The bar’s investigation is the third investigation — or possibly the fourth, according to the letter — into Inkster’s actions. Commissioners Sid Leiken and Jay Bozievich responded to EW’s inquiry about the letter with a statement asking that the investigation be reopened. OSB’s probe stemmed from an article in the R-G after Inkster nominated herself for a position on the bar’s Disciplinary Board.
Inkster wasn’t fired at all; she left after a “contractual dispute,” the bar’s letter to Inkster says. The April 22 letter, recently obtained by EW, also says that the County Commission’s then-chair (Leiken) and vice chair (Bozievich) “knew and approved” of the changes in Inkster’s compensation that led to the termination of her job with Lane County.
Inkster had lobbied to raise her salary from $152,345 to $175,656 at a time when the commission was asking taxpayers to approve a county jail levy.

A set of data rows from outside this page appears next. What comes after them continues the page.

| Crystal | Space group | System | Functional | Remark | Result |
|---|---|---|---|---|---|
| Ba4GeIn2Mg2Si3 | Fmm2, No. 42 | Mg_{i}⁰, supercell of 24 atoms | LDA | - | DOS near EF (about ±0.4 eV) 0.368 states/eV per atom |
| Si4Ta3V | Pmm2, No. 25 | - | LDA | - | DOS near EF (about ±0.4 eV) 0.445 states/eV per atom |
| Hf3S5Te5Zr2 | P3m1, No. 156 | I_{Te} (site 3 of 5), 20% I-doped | SCAN | - | DOS near EF (about ±0.4 eV) 0.314 states/eV per atom |
| RhRu5 | Pmm2, No. 25 | Pt_{Ru} (site 4 of 7), 10% Pt-doped | optB88-vdW | - | DOS near EF (about ±0.4 eV) 1.034 states/eV per atom |
| S3SeVW | P3m1, No. 156 | - | GGA-PBE | - | DOS near EF (about ±0.4 eV) 0.249 states/eV per atom; degree of spin polarisation around EF -17.50 %; largest atomic spin magnetic moment 0.977 μ_B |
| Si5GeC2 | I-42m | - | LDA | - | DOS near EF (about ±0.4 eV) 0.147 states/eV per atom; ΔH_mix relative to Ge3C (P-4m2) and Si3C (P-4m2) -26.38 meV per atom |
| Ba3O9TaTi2 | P-3m1, No. 164 | N_{O} (next to 2 Ti), 1 out of 18 | GGA-PBE | doubtful | DOS near EF (about ±0.4 eV) 0.142 states/eV per atom |
| copper thiogallate (CuGaS2) | P4/mmm, No. 123 | - | GGA-PBEsol | - | DOS near EF (about ±0.4 eV) 0.363 states/eV per atom |
| ordered Si0.125Ge0.875 | R3, No. 146 | - | GGA-PBEsol | - | DOS near EF (about ±0.4 eV) 0.192 states/eV per atom; enthalpy of mixing ΔH_mix with respect to pure Ia-3 silicon and Ia-3 germanium 9.045 meV per atom |
| IrWO5 | Amm2 | neutral Ir-on-W antisite, 28-atom cell | r²SCAN | - | DOS near EF (about ±0.4 eV) 0.288 states/eV per atom |
| AlAu2Mn | Fm-3m, No. 225 | V_{Mn}⁰, supercell of 32 atoms | GGA-PBE | - | DOS near EF (about ±0.4 eV) 0.425 states/eV per atom; degree of spin polarisation around EF -28.78 %; total spin moment ms of the cell 27.31 μ_B; largest atomic spin magnetic moment 3.797 μ_B |
| Ba2CuHgS4 | P4/mmm, No. 123 | - | r²SCAN | doubtful | DOS near EF (about ±0.4 eV) 0.114 states/eV per atom |
| CuAl3 | Pm-3m | - | GGA-PBEsol | - | DOS near EF (about ±0.4 eV) 0.349 states/eV per atom |
| AlB2-type scandium diboride | P6/mmm, No. 191 | - | r²SCAN | - | DOS near EF (about ±0.4 eV) 0.273 states/eV per atom |
| Ag2NiSn | P4/nmm, No. 129 | V_{Ag}⁰ (13-fold site), supercell of 32 atoms | GGA-PBEsol | - | DOS near EF (about ±0.4 eV) 0.485 states/eV per atom |
| NbS4V | P-6m2, No. 187 | Co_{V}, 1 out of 4 | GGA-PBEsol | - | DOS near EF (about ±0.4 eV) 0.571 states/eV per atom |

When that request came to light, and the proposed raises for her and County Counsel Stephen Dingle were tabled, Inkster then made changes to her take-home pay.
According to OSB’s letter, written by Assistant Disciplinary Counsel Mary Cooper, the board “wanted, for political reasons, to delay discussions” of a raise. Inkster told Cooper she followed a suggestion from a commissioner to sell back some of her sick leave time (what the county calls “time management”) and convert the money to cash. Inkster sold far more than the county allows.
After another employee questioned the changes and hired an attorney, “the board began to back away from its involvement in the situation,” the letter says.
When the allegations of impropriety with Inkster’s pay surfaced in the summer of 2013, the county hired Greg Olson of USO Consulting and Investigation to look into Inkster, and he concluded that she was “untruthful.” But according to the bar’s letter, “the board later conducted a full independent audit” of Inkster, and it “concluded that [Inkster] did not act fraudulently and that the board chair and vice chair knew and approved of the changes in [her] compensation.”
Leiken and Bozievich call the mention of the audit “curious” in their statement. “No audit was done of Ms. Inkster’s misdeeds,” they write. The commissioners also note that neither Olson’s investigation nor an investigation by an outside district attorney “concluded any involvement or justification” for Inkster’s selling more of her time management “by any member of the Board of Commissioners.”
The bar’s letter primarily notes an interview with Inkster, but Kateri Walsh, director of OSB media relations, tells EW the attorney who conducted the investigation reviewed both Olson’s and the DA’s reports.
The bar concluded that it was plausible Inkster did not remember an email telling her she had sold too much sick time when the investigator asked her about it, and cited the district attorney’s decision not to file charges. Leiken and Bozievich say the DA did not file charges because Inkster had agreed to pay the money back and had already been terminated by the county.
Walsh says that the “Disciplinary Counsel’s office will take a look at the file and if it appears that there was evidence that did not get a thorough review, we will likely either re-evaluate the matter, or take it to the State Professional Responsibility Review for consideration.”
Neither the county nor the other media covering the furor over Inkster’s nomination to the disciplinary board last March apparently asked for a copy of the April 22 letter dismissing the complaint. Walsh says, “We never received a complaint regarding Inkster from the commission or anyone in Lane County.” She adds, “We opened the investigation ourselves based on media reports,” and OSB typically copies complainants on progress in a disciplinary investigation.